Golden Triangle landfill turns profit

This plain building on the grounds at the Golden Triangle Solid Waste Landfill actually is a pioneering "green energy" project in the state.
Staff Writer

Six years after going online, one of the state’s first “green energy” projects already is turning a profit.

In 2009, the Golden Triangle Solid Waste Landfill located near the junction of Lowndes, Oktibbeha and Clay counties, mined into its covered mounds of trash to release the methane that builds up as garbage decomposes. The methane was burned off to generate what at the time were valuable carbon credits for sale to companies that needed to balance their environmental problems.

But the credits never really gained real value and after watching the big methane torch burn for a year, landfill administrators got the idea of hooking that flame to a generator that would also create electricity. That project opened in September 2011. The first of its kind in Mississippi, it has since been duplicated at landfills elsewhere, including Three Rivers in Pontotoc.
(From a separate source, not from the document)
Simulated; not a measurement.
{"formula": "La15GdO24", "space_group": "C2", "property": "infrared spectrum", "method": {"name": "r²SCAN, from the harmonic vibrations at Γ and the Born charges, with those charges from Berry phases, and with the electronic permittivity in HSE06", "program": "dft", "known_error": "In our tests of r²SCAN on 200 measured infrared and Raman lines of 41 crystals, half of the frequencies were within 1.6% and nine in ten within 7%, soft ones worst, but no intensity was compared with a measurement; none of those tests was on a magnet."}, "notes": ["In our tests HSE06's electronic permittivity was 5% below the measured one in MnO, and 7 to 25% below PBEsol+U's in four oxides.", "By symmetry, the optical modes are 57A + 60B, seen in both Raman and infrared spectra.", "Only a few kinds of bond are examined in naming a mode's motion, so it may also stretch others.", "The lines are at their harmonic, transverse frequencies. Stability away from Γ wasn't calculated. Intensities are areas, averaged over directions and for a mole of the formula as it's written. A relative one has the largest as 100. Brackets give the direction of the field that is absorbed. Only the main shares of the kinetic energy are given.", "The remaining notes are on the crystal's structure and ground state.", "The gap in r²SCAN is typically 20 to 30% too narrow, by our tests.", "r²SCAN can choose the wrong magnetic order, or give one to a crystal that really has none."], "caution": "Some of these results are doubtful; see the notes after them.", "values": {"infrared_active_lines": 117, "strongest_line_cm-1": 285, "its_intensity_km_per_mol": 5123, "total_intensity_km_per_mol": 36536, "highest_polar_longitudinal_frequency_cm-1": 555, "lines": [{"frequency_cm-1": 75, "symmetry": "A (∥ b)", "relative_intensity": 0, "raman_active": true, "kinetic_energy": "La 94%"}, {"frequency_cm-1": 80, "symmetry": "A (∥ b)", "relative_intensity": 0, "raman_active": true, "kinetic_energy": "La 94%"}, {"frequency_cm-1": 80, "symmetry": "B (⊥ b)", "relative_intensity": 0, "raman_active": true, "kinetic_energy": "La 89%"}, {"frequency_cm-1": 81, "symmetry": "B (⊥ b)", "relative_intensity": 0, "raman_active": true, "kinetic_energy": "La 90%"}, {"frequency_cm-1": 88, "symmetry": "A (∥ b)", "relative_intensity": 0, "raman_active": true, "kinetic_energy": "La 91%"}, {"frequency_cm-1": 89, "symmetry": "A (∥ b)", "relative_intensity": 0, "raman_active": true, "kinetic_energy": "La 94%"}, {"frequency_cm-1": 90, "symmetry": "B (⊥ b)", "relative_intensity": 0, "raman_active": true, "kinetic_energy": "La 88%"}, {"frequency_cm-1": 90, "symmetry": "A (∥ b)", "relative_intensity": 0, "raman_active": true, "kinetic_energy": "La 90%"}, {"frequency_cm-1": 92, "symmetry": "B (⊥ b)", "relative_intensity": 0, "raman_active": true, "kinetic_energy": "La 80%"}, {"frequency_cm-1": 94, "symmetry": "B (⊥ b)", "relative_intensity": 0, "raman_active": true, "kinetic_energy": "La 81%"}, {"frequency_cm-1": 94, "symmetry": "A (∥ b)", "relative_intensity": 0, "raman_active": true, "kinetic_energy": "La 77%, Gd 18%"}, {"frequency_cm-1": 95, "symmetry": "B (⊥ b)", "relative_intensity": 0, "raman_active": true, "kinetic_energy": "La 87%"}, {"frequency_cm-1": 109, "symmetry": "B (⊥ b)", "relative_intensity": 0, "raman_active": true, "kinetic_energy": "La 92%"}, {"frequency_cm-1": 110, "symmetry": "A (∥ b)", "relative_intensity": 0, "raman_active": true, "kinetic_energy": "La 96%"}, {"frequency_cm-1": 111, "symmetry": "B (⊥ b)", "relative_intensity": 0, "raman_active": true, "kinetic_energy": "La 92%"}, {"frequency_cm-1": 114, "symmetry": "A (∥ b)", "relative_intensity": 0, "raman_active": true, "kinetic_energy": "La 84%"}, {"frequency_cm-1": 120, "symmetry": "B (⊥ b)", "relative_intensity": 0, "raman_active": true, "kinetic_energy": "La 78%, Gd 18%"}, {"frequency_cm-1": 120, "symmetry": "B (⊥ b)", "relative_intensity": 0, "raman_active": true, "kinetic_energy": "La 94%"}, {"frequency_cm-1": 121, "symmetry": "A (∥ b)", "relative_intensity": 0, "raman_active": true, "kinetic_energy": "La 96%"}, {"frequency_cm-1": 126, "symmetry": "B (⊥ b)", "relative_intensity": 0, "raman_active": true, "kinetic_energy": "La 93%"}, {"frequency_cm-1": 127, "symmetry": "A (∥ b)", "relative_intensity": 0, "raman_active": true, "kinetic_energy": "La 87%"}, {"frequency_cm-1": 127, "symmetry": "B (⊥ b)", "relative_intensity": 0, "raman_active": true, "kinetic_energy": "La 93%"}, {"frequency_cm-1": 131, "symmetry": "B (⊥ b)", "relative_intensity": 0, "raman_active": true, "kinetic_energy":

The device generates enough electricity to operate more than 600 homes and the Tennessee Valley Authority buys the power through 4-County Electric at a premium price negotiated when green energy credits were big financial incentives for utilities.

In the more than six years since the one-megawatt generator went on line, the TVA has paid about $5.9 million, according to Golden Triangle Regional Solid Waste Management Authority manager Jimmy Sloan. That means the agency already has covered the generator' s $3.75 million cost plus annual operating expenses.
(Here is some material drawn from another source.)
"N", "N", "N", "N", "Ti", "Ti", "Ti", "Ti", "Ti", "Ti", "Ti", "Ti", "Ti", "Ti", "Ti", "Ti", "Ti", "Ti", "Ti", "N", "N", "N", "N", "N", "N", "N", "N", "N", "N", "N", "N", "N", "N", "N", "Ti", "Ti", "Ti", "Ti", "Ti", "Ti", "Ti", "Ti", "Ti", "Ti", "Ti", "Ti", "Ti", "Ti", "Ti", "N", "N", "N", "N", "N", "N", "N", "N", "N", "N", "N", "N", "N", "N", "N", "Ti", "Ti", "Ti", "Ti", "Ti", "Ti", "Ti", "Ti", "Ti", "Ti", "Ti", "Ti", "Ti", "Ti", "Ti", "N", "N", "N", "N", "N", "N", "N", "N", "N", "N", "N", "N", "N", "N", "N"], "positions_angstrom": [[2.747, 11.11, 5.5], [5.496, 15.871, 5.5], [2.747, 1.589, 5.5], [5.496, 6.35, 5.5], [-0.002, 6.35, 5.5], [6.266, 11.215, 5.641], [0.769, 11.215, 5.641], [3.518, 15.975, 5.641], [0.769, 1.693, 5.641], [3.518, 6.454, 5.641], [6.395, 14.105, 5.643], [0.897, 14.105, 5.643], [6.395, 4.583, 5.643], [0.897, 4.583, 5.643], [3.646, 9.344, 5.643], [3.828, 12.77, 5.644], [-1.669, 12.77, 5.644], [3.828, 3.248, 5.644], [6.577, 8.009, 5.644], [1.08, 8.009, 5.644], [-0.0, 9.523, 6.588], [2.748, 14.283, 6.588], [8.245, 4.762, 6.588], [2.748, 4.762, 6.588], [5.497, 9.523, 6.588], [5.497, 12.696, 7.047], [-0.0, 12.696, 7.047], [5.497, 3.174, 7.047], [-0.0, 3.174, 7.047], [2.749, 7.935, 7.047], [4.664, 10.962, 8.082], [-0.834, 10.962, 8.082], [1.915, 15.723, 8.082], [7.412, 6.201, 8.082], [1.915, 6.201, 8.082], [1.918, 12.838, 8.079], [4.667, 17.598, 8.079], [1.918, 3.316, 8.079], [4.667, 8.077, 8.079], [-0.83, 8.077, 8.079], [4.413, 14.285, 8.082], [-1.084, 14.285, 8.082], [4.413, 4.764, 8.082], [7.161, 9.524, 8.082], [1.664, 9.524, 8.082], [2.749, 11.108, 8.978], [5.497, 15.869, 8.978], [2.749, 1.587, 8.978], [5.497, 6.348, 8.978], [-0.0, 6.348, 8.978], [-0.056, 9.578, 9.566], [2.802, 14.253, 9.562], [0.066, -0.031, 9.588], [2.726, 4.697, 9.568], [5.515, 9.504, 9.579], [3.844, 9.426, 10.955], [6.296, 14.391, 10.571], [1.234, 14.376, 11.0], [6.388, 4.918, 10.416], [0.739, 4.979, 10.514], [3.553, 12.457, 10.639], [-1.73, 12.591, 10.622], [3.656, 2.957, 10.454], [6.31, 7.769, 10.588], [0.58, 8.016, 10.821], [1.206, 11.019, 10.62], [3.898, 15.801, 10.554], [1.241, 1.488, 10.592], [3.701, 6.197, 10.692], [6.471, 11.106, 10.608], [5.385, 12.709, 11.646], [0.145, 12.645,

“It hasn’t made a killing, but it has made a profit. Now, every month we are adding a little to the bottom line,” Sloan said.

The renewable energy credits the TVA got at the time were an important part of the price structure that made the project financially feasible over such a short payback period.

Sloan and his board are considering building a second generator to tap into another area of the landfill. But the political landscape has changed. That may make getting the right financial terms more difficult.
“If the TVA gives us a good deal again, we could do it,” Sloan explained. “If the credits came back, it would pay for it again. It all depends on what happens with politics. If Obama’s cap and trade proposal had passed, it would have worked. You might have seen lots of them.

“But then again, the cost of your electricity probably would have gone up two or three times, too,” he continued.

Sloan has spoken to conferences across the country about the project. He tells landfill operators everywhere the project is worth it if they can get the right price for the electricity. That price is different everywhere depending on utilities, the landfill, and other costs.

The GTSW project was the first of its kind in the state. Since then, green energy has taken other forms in the Golden Triangle. Small solar farms have been erected in Lowndes, Oktibbeha and some other counties. The Southern Cross project may bring wind energy from Texas to the Southeast through Oktibbeha, Clay and Lowndes counties with a major hub in Caledonia. And two companies are considering 1,000-acre solar facilities in Lowndes and eastern Oktibbeha counties.

As “green energy” movement expands, the pioneering project at the landfill almost has been forgotten, in part because it has quietly been so successful.

So for now, Sloan and his team are content to know they were at the forefront of a movement.

“Our landfill is now a community asset contributing to cleaner air and generating a local, less expensive fuel source. That’s pretty cool when you think about it,” Sloan concluded, noting the project is an alternative to about 30,000 tons of pollutants being released into the air each year.